The current administration has exhibited a determined political will, to bring succour for foreign investors and teeming army of entrepreneurs. It should be noted that, during the last PEBEC meeting, the council looked at three broad areas to improve the business climate in Nigeria, which are the entry and exit of goods, the entry and exit of persons into Nigeria and general government transparency and efficiency in agencies and parastatals of government. Another target of importance is the single digit lending to the real sector, with the aim of increasing access to small businesses that constitute a huge percentage of the Gross Domestic Product (GDP).

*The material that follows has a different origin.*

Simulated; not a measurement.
{"formula": "Ti6Ni5Pt", "space_group": "P-1", "property": "orbital make-up of the electronic states", "method": {"name": "r²SCAN, with Löwdin's projections of the states", "program": "our DFT code", "known_error": "In our tests on 61 crystals, our DFT code and VASP agreed within 0.05 eV on a centre and 1 point on a share nine times in ten, but another choice of orbitals often changes a share by 10 to 60% of itself, and typically moves a centre by 0.1 eV, or by 0.3 for an early metal's d and 0.7 for a metal's p."}, "notes": ["Our DFT code projects the states on free atoms' orbitals, made orthogonal by Löwdin's method, and our own script averages over energy, so counts and shares are approximate.", "A shell's centre is the mean energy of the middle 80% of its filled states, over all its element's atoms, and its marks are the means around their 10% and 90% points. Its count includes its share of the bonds, so a formally empty shell has one too.", "Energies are from the Fermi level, and states are counted down to −12 eV, or −17 for Ti 3d. A shell may have gaps between its marks, so its centre is a mean and needn't be a level. Weight in a distant band can pull a mark far out, and the centre too.", "Densities of states are of both spins, and are converged to about 5%, except beside narrow peaks and in dips. Those at the Fermi level are averaged over about 0.1 eV, so beside a steep edge they take in its tail.", "The rest of the states lies in shells that aren't named, such as most elements' outer s, or in no orbital, as between the atoms. Most metals' empty p shells aren't projected on, so their neighbours' counts and shares take in part of that weight.", "These states are calculated without spin–orbit coupling, which would split Pt 5d.", "The remaining notes are on the crystal's structure and ground state.", "r²SCAN can give a metal moments that are too large, or that the real one lacks, and can choose the wrong order."], "caution": "The crystal's structure or ground state is in some doubt; see the notes after the results.", "values": {"filled_shells": {"Ti 3d": {"electrons_per_atom": 2.9, "centre_eV": -2.14, "lower_mark_eV": -4.5, "upper_mark_eV": -0.3}, "Ni 3d": {"electrons_per_atom": 8.8, "centre_eV": -2.39, "lower_mark_eV": -3.5, "upper_mark_eV": -1.2}, "Pt 5d": {"electrons_per_atom": 8.9, "centre_eV": -4.57, "lower_mark_eV": -5.4, "upper_mark_eV": -2.4}}, "states_at_the_fermi_level_per_eV_per_atom": 0.79, "mean_states_per_eV_per_atom_in_ranges_from_the_fermi_level": {"−1.5 to 0 eV": 0.84, "−0.3 to 0 eV": 0.87, "0 to 0.3 eV": 0.65, "0 to 1.5 eV": 1.1}, "shares_at_the_fermi_level_percent": {"Ti 3d": 55, "Ni 3d": 25, "Pt 5d": 2, "the rest": 18}, "states_at_the_fermi_level_per_eV_per_atom_of_its_element": {"Ti 3d": 0.87, "Ni 3d": 0.47, "Pt 5d": 0.2}}, "structure": {"cell": {"a": 4.248, "b": 6.333, "c": 7.16, "alpha": 115.65, "beta": 105.41, "gamma": 91.26}, "sites": [["Ti", "2i", 0.1419, 0.4061, 0.3353], ["Ti", "2i", 0.1823, 0.9305, 0.3683], ["Ti", "2i", 0.4714, 0.2184, 0.9569], ["Ni", "1a", 0, 0, 0], ["Ni", "2i", 0.3798, 0.3889, 0.6898], ["Ni", "2i", 0.3966, 0.8003, 0.6868], ["Pt", "1c", 0, 0.5, 0]], "relaxed_in": "r²SCAN", "starting_structure": "a calculated one from the Alexandria database"}, "ground_state": {"method": "r²SCAN", "program": "our DFT code", "energy_above_hull_meV_per_atom": 42, "magnetic_order": "antiferromagnetic", "kind_of_order_is_decided_in_this_method": false}, "notes_on_the_results": {"notes": ["Within 1.5 eV of the Fermi level the density of states, per eV and atom and averaged over about 0.1 eV, is highest (1.34) at +0.90 eV. Within 1.5 eV of the Fermi level it is lowest (0.61) at +0.20 eV.", "The remaining notes are on the crystal's structure and ground state.", "The magnetic order is undecided, since the lowest states are too close to rank with confidence."]}, "run_times": {"this_property": ["Our DFT code, r²SCAN single point with density of states (24 atoms, 180 k-points, 960-point k-mesh for the density of states, spin-polarised): 6.0 min on 16 vCPUs (AMD EPYC)."]}}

As highlighted, fruits of this reform are being felt already, the upgrade of the Corporate Affairs Commission (CAC) online portal to enable investors register their business without visiting CAC office has commenced, seven forms needed to fill at CAC for company incorporation has been reduced to just one. An investor can now get his Tax Identification Number (TIN) online without visiting the Federal Inland Revenue Services (FIRS).
Additionally, work is ongoing to reduce the number of agencies operating in the ports to only six. The Single Window Initiative at the ports will soon be coming on stream. Nigeria Immigration Service (NIS) Visa on Arrival and 48 hours visa processing are functional, the NIS has effected a harmonised departure and arrival form for Nigerians and non-Nigerians.
To acclimatise all this laudable policies, the Foreign Affairs Minister Geoffrey Onyeama via the Economic Diplomacy policy thrust, initiated a match-making data base platform in the 119 Foreign Missions for international businesses to have an inter-connectivity and hitch-free investments entrance. The missions will serve as a one stop-shop through which investors can find suitable information, an aperture for Nigeria to showcase her products to the world market, and enable foreign investors an all-encompassing access to bring in FDI and export promotion for the growth of the Nigerian economy.
Joining forces with PEBEC in the ease of doing business in Nigeria, the Ministry of Foreign Affairs is marshalling a blueprint for Nigerian entrepreneurs who want to export their products and furnishing foreign investors with the full information needed about investment in Nigeria. This will also help Nigerians in the Diaspora to search for partners in Nigeria and other countries using the data from the various missions.
It is evident that the economic policy of government is repositioning the Nigerian economy towards the right direction. Nigeria’s recent Euro bond of $1 billion was oversubscribed; this signals investors’ confidence in Government’s economic policy. With the PEBEC completing its set targeted 60 days action plan, we can expect a good ranking from the World Bank for the Nigerian economy to rebound unto the global map, attracting both foreign and local investors.
Sequel to the PEBEC policy, an international consortium made up of Fortune 500 companies; Power China, South Korea’s GSE&C, Dubai-based AGMC are investing a whopping $20 billion to develop the Gas Revolution Industrial Park (GRIP). This Public Private Partnership (PPP) is projected to generate 250,000 direct and indirect jobs.
The just released ambitious Economic Recovery Growth Plan (ERGP) by the Buhari-led administration, a strategy document projected to achieve seven percent GDP growth spanning 2017 to 2020, will tremendously make the country attractive to foreign investment into Nigeria in the medium to long term.
Akanji, a public affairs analyst and political strategist, writes from Abuja.